◆ **DOCUMENT SECTION**:

┌──

Investigation into ethanol effects on combustion and particle number emissions in a spark-ignition to compression-ignition (SICI) engine

Abstract

Spark assistance along with oxygenated components addition is a promising method to achieve stable compression ignition, high thermal efficiency and low particle emission. To this end, ethanol blended with non-oxygenated gasoline was fueled to an engine working with spark-ignition to compression-ignition (SICI) mode under air dilution and exhaust-diluted conditions. The effects of ethanol addition on engine performance including combustion characteristics, fuel economy, particle number (PN) emissions, were studied in two categories: changing research octane number (RON) by varying ethanol content and maintaining RON by changing fuel type. The results showed that ethanol addition by splash blending suppressed knock tendency, and the knock intensity could be lowered by up to 65–75% with increasing ethanol content. However, when maintaining the same RON, the ethanol-gasoline blend exhibited higher knock intensity than pure gasoline due to synergistic effects between ethanol and aromatics on auto-ignition. Compared to pure spark ignition with high-RON gasolines, using ethanol-gasoline blends under SICI could reduce the minimum fuel consumption rate by up to 25 g/(kW·h). To characterize the high-efficiency cycles under SICI, two dimensionless parameters were proposed by considering the ratios of heat release amount and duration between the flame propagation stage and auto-ignition stage. The two parameters showed good exponential correlation. As for emissions, blending ethanol could basically reduce PN emissions under SICI mode except for the cases with significant increase in nucleation particles, such as those with high knock intensity under stoichiometric condition and poor combustion quality under heavily exhaust-diluted conditions. The total PN reduction by blending ethanol is mainly due to the decrease of accumulation mode particles, during the stage of flame propagation rather than auto-ignition. Blending ethanol into non-oxygenated gasoline will directly increase unburned hydrocarbons and nitrogen oxides due to the low auto-ignition propensity of ethanol under stoichiometric or moderately lean conditions according to the temperature-pressure trajectory. Therefore, a dedicated combustion system with higher compression ratio and lean-boosted mixture is required to enhance ethanol's reactivity and achieve better fuel economy along with low PN emission for diluted SICI combustion.

└──

◆ **ACTION ITEM**:
Decide whether each of these statements agrees with the abstract on ethanol effects in an SICI engine. Reply yes or no to each, and quote the words of the abstract that settle it.
1. At the same RON, pure gasoline showed higher knock intensity than the ethanol-gasoline blend.
2. The two dimensionless parameters that were proposed correlated well in an exponential way.
3. The total PN reduction from blending ethanol comes mainly from a decrease of accumulation mode particles during the auto-ignition stage.

◆ **INFORMATION GIVEN**:
┌──

{"formula": "Np3Se4", "sg": "I-43d", "case": "neutral Np vacancy, 28-atom cell, Np-rich", "xc": "MACE-MPA-0 (machine-learned potential)", "formation energy [eV]": 1.13}
{"formula": "MnCl2Br2", "sg": "P-1", "case": "V_Cl^{×} center, supercell size: 30 atoms, reference: pure elements", "xc": "rVV10", "formation energy [eV]": 1.58}
{"formula": "Hf3ZrTaS10", "sg": "P3m1", "case": "V_S^{×} center (site 4 of 10), supercell size: 45 atoms, reference: pure elements", "xc": "r2SCAN+D3(BJ)", "formation energy [eV]": 2.85}
{"formula": "Si6Ge5Sn", "sg": "Pm", "case": "Li_i^{×} center, supercell size: 24 atoms, reference: pure elements", "xc": "r2SCAN meta-GGA", "formation energy [eV]": 0.27}
{"formula": "ordered Ba0.5Sr0.5Te", "sg": "P4/mmm", "case": "Sr_Ba^{×} center, supercell size: 32 atoms, reference: pure elements", "xc": "TM", "remark": "doubtful: it includes the strain energy of another functional's geometry", "formation energy [eV]": 0.13}
{"formula": "CaMg6VO8", "sg": "P4/mmm", "case": "Vac_Mg^{×} center (site 1 of 3), supercell size: 32 atoms, reference: pure elements", "xc": "r2SCAN+D3(BJ)-ATM", "remark": "doubtful: the run may have ended in a false, metastable or unconverged electronic or spin state", "formation energy [eV]": 5.23}
{"formula": "Ta2Te2Se", "case": "V_Se^{×} center in a sheet, supercell size: 30 atoms, reference: pure elements", "xc": "r2SCAN meta-GGA", "formation energy [eV]": 3.21}
{"formula": "BaP2O4H4", "sg": "P2/c", "case": "V_Ba^{×} center, supercell size: 44 atoms, reference: pure elements", "xc": "r2SCAN+D3(BJ)", "formation energy [eV]": 12.10}
{"formula": "Mg3Cd2ZnTe6", "sg": "P-4m2", "case": "neutral Zn-on-Mg antisite (site 2 of 2), 48-atom cell, from the pure elements", "xc": "DFT (PBEsol)", "formation energy [eV]": 0.90}
{"formula": "TiRuNiAl", "sg": "F-43m", "case": "Al_Ti^{×} center, supercell size: 32 atoms, reference: pure elements", "xc": "BLYP", "remark": "doubtful: it includes the strain energy of another functional's geometry", "formation energy [eV]": -0.16}
{"formula": "Y2Pd3AgAl4", "sg": "P-4m2", "case": "V_Pd^{×} center (4-fold site), supercell size: 30 atoms, reference: pure elements", "xc": "rev-vdW-DF2", "remark": "doubtful: it includes the strain energy of another functional's geometry", "formation energy [eV]": 2.19}
{"formula": "In6AlP2As5", "sg": "Cm", "case": "Al_P^{×} center (next to 4 In), supercell size: 42 atoms, reference: pure elements", "xc": "HSE06 hybrid DFT", "remark": "doubtful: the cell isn't fully relaxed", "formation energy [eV]": 3.00}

Computed values

| Compound | Space group | Theory | Spectral width of the indefinite-permittivity range [eV] | Mean imaginary part of the interband dielectric function from 800 to 2500 nm |
|---|---|---|---|---|
| intermetallic Sc₄Ru₂PtIn | R3̄m, rhombohedral | DFT-r2SCAN | 0.00 | 51 |
| intermetallic SrAgAl₃ | I4mm, tetragonal | DFT-r2SCAN | 0.00 | 21 |
| intermetallic YSnBi₂ | P4/mmm, tetragonal | r2SCAN+rVV10 | 0.00 | 36 |
| CaAg3Au | I4mm | DFT-r2SCAN | 0.00 | 26 |
| Y2Rh5InAl2 | P4/mbm | DFT-r2SCAN | 0.00 | 30 |
| Mg4PtCu2 | R-3m | DFT-r2SCAN | 0.00 | 33 |
| Ge1 Ni4 P3 Sr2 | P4̄m2, tetragonal | DFT-r2SCAN | 0.00 | 26 |
| intermetallic Mg₂Rh | I4/mmm, tetragonal | DFT-r2SCAN | 0.00 | 17 |
| intermetallic HfVFe | Imma, orthorhombic | DFT-r2SCAN | 0.00 | 35 |
| intermetallic SrAu₂Al | Pnma, orthorhombic | DFT-r2SCAN | 0.00 | 40 |
| intermetallic Ta₆RuRh | I4/mmm, tetragonal | DFT-r2SCAN | 0.00 | 57 |
| ZnIn6Sb2 | P-62m | r2SCAN+rVV10 | 0.00 | 78 |
| Y2Pd2Cu15 | R-3m | DFT-r2SCAN | 0.00 | 46 |
| intermetallic Pd₇In₅ | C2/m, monoclinic | DFT-r2SCAN | 0.00 | 25 |
| Ba2Zn5Si | Cmcm | DFT-r2SCAN | 0.00 | 38 |
| C1 N1 Se2 Y4 | P2/m, monoclinic | DFT-r2SCAN | 0.25 | 0.23 |
| intermetallic Cu₃Sn | Cmcm, orthorhombic | DFT-r2SCAN | 0.00 | 21 |
| Ta4W3Pt | Pmmm | DFT-r2SCAN | 0.00 | 51 |
| intermetallic La₅Pt₄AuAl₁₅ | I4mm, tetragonal | DFT-r2SCAN | 0.00 | 36 |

└──

◆ **ANSWER FOR THIS EXERCISE**:
1. No: "when maintaining the same RON, the ethanol-gasoline blend exhibited higher knock intensity than pure gasoline"
2. Yes: "The two parameters showed good exponential correlation."
3. No: "mainly due to the decrease of accumulation mode particles, during the stage of flame propagation rather than auto-ignition"